___ PASSAGE ___

A bungled attempt at censorship

Counter As the darkness of despotism descends over the United States, censorship is growing. Citizens are jailed for filming policemen defending the peace, and individuals are slapped with wiretapping charges for recording their own arrests. But in the once place where censorship actually makes sense--where national security is allegedly at stake in wartime--the censors aren't doing a very good job. Witness the experience of Anthony Schaffer when he published a first-person history of the intelligence war in Afghanistan.
Shaffer’s chain of command in the Army Reserve cleared his manuscript for release, but the Pentagon intervened with additional security concerns in early August, after the books had been printed but before they had gone on sale.

The upshot was that the Pentagon paid $47,300 in taxpayer money for the 9,500 books that constituted almost the entire first print run of the book and had the volumes destroyed Sept. 20, while the publisher, Thomas Dunne Books, an imprint of St. Martin’s Press, issued a second edition Sept. 24 with roughly 200 words or passages blacked out.

___

## YOUR GOAL
Answer these questions from the passage on censorship.
1. What are citizens jailed for, according to the opening paragraph?
2. When did the Pentagon intervene with additional security concerns?
3. How much did the Pentagon pay for the 9,500 books, and on what date were they destroyed?

___ SUPPLIED MATERIAL ___

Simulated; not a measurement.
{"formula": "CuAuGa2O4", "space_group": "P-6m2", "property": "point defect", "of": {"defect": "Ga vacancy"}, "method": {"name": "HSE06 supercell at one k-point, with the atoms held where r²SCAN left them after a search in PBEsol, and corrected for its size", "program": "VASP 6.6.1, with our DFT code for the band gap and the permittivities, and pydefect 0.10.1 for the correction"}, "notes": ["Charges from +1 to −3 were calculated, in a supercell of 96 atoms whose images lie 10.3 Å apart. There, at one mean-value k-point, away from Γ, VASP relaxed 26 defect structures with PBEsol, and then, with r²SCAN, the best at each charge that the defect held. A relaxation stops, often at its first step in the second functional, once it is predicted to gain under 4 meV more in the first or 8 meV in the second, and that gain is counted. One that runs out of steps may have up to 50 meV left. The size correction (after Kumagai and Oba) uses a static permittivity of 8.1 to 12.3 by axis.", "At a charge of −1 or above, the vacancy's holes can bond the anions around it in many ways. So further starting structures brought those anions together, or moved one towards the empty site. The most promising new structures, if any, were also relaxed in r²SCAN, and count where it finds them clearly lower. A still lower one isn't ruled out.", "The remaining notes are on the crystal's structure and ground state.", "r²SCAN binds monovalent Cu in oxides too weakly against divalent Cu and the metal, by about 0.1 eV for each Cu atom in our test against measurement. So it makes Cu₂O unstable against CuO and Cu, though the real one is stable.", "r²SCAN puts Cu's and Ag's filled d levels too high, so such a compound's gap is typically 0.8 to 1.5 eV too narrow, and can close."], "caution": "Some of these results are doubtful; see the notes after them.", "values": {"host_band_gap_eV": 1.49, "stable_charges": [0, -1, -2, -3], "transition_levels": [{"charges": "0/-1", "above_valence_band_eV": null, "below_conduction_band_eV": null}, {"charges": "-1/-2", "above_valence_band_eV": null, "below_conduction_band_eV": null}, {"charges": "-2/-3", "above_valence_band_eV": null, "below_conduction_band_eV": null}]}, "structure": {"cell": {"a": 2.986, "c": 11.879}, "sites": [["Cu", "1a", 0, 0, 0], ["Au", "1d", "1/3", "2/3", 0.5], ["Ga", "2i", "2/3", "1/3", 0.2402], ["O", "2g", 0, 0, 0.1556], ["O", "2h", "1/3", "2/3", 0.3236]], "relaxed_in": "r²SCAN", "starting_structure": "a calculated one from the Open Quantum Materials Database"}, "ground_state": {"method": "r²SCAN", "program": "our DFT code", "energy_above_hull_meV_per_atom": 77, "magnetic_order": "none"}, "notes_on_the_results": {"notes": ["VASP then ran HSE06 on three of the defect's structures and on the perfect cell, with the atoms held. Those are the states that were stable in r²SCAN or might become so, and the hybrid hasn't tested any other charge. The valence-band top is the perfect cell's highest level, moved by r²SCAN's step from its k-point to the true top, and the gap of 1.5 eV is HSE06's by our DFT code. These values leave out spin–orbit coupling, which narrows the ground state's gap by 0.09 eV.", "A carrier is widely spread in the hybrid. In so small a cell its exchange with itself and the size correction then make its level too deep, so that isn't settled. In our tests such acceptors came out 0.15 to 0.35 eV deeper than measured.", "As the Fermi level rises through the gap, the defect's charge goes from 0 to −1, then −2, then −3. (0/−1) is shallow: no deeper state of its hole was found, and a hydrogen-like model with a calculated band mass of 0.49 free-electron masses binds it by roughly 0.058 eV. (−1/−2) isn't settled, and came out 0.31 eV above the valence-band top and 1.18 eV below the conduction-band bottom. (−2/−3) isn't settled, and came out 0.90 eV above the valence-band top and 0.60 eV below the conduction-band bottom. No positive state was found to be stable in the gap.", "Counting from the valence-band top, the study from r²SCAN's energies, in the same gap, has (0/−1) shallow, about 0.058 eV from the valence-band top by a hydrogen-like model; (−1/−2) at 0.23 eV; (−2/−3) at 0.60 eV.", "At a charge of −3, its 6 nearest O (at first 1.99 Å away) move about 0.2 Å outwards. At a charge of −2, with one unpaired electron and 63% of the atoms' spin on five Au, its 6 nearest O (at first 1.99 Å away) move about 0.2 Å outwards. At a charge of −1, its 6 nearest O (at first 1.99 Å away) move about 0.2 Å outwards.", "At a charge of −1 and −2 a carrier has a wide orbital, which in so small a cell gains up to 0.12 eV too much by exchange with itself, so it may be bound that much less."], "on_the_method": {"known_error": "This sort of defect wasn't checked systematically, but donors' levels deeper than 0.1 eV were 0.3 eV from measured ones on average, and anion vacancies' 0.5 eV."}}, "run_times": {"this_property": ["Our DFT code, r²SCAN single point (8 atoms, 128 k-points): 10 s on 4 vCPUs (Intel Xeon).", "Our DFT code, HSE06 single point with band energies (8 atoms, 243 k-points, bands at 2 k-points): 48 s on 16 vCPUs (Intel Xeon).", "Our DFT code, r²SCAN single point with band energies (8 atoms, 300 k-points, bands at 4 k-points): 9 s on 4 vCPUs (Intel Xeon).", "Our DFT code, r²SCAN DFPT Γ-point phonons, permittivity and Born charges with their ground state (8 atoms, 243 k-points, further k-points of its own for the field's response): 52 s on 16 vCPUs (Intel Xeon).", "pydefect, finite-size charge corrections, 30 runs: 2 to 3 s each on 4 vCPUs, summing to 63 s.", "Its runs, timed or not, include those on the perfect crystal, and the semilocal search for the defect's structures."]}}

___

## ANSWER TO THE EXERCISE
1. Filming policemen defending the peace.
2. In early August, after the books had been printed but before they had gone on sale.
3. It paid $47,300, and the books were destroyed on Sept. 20.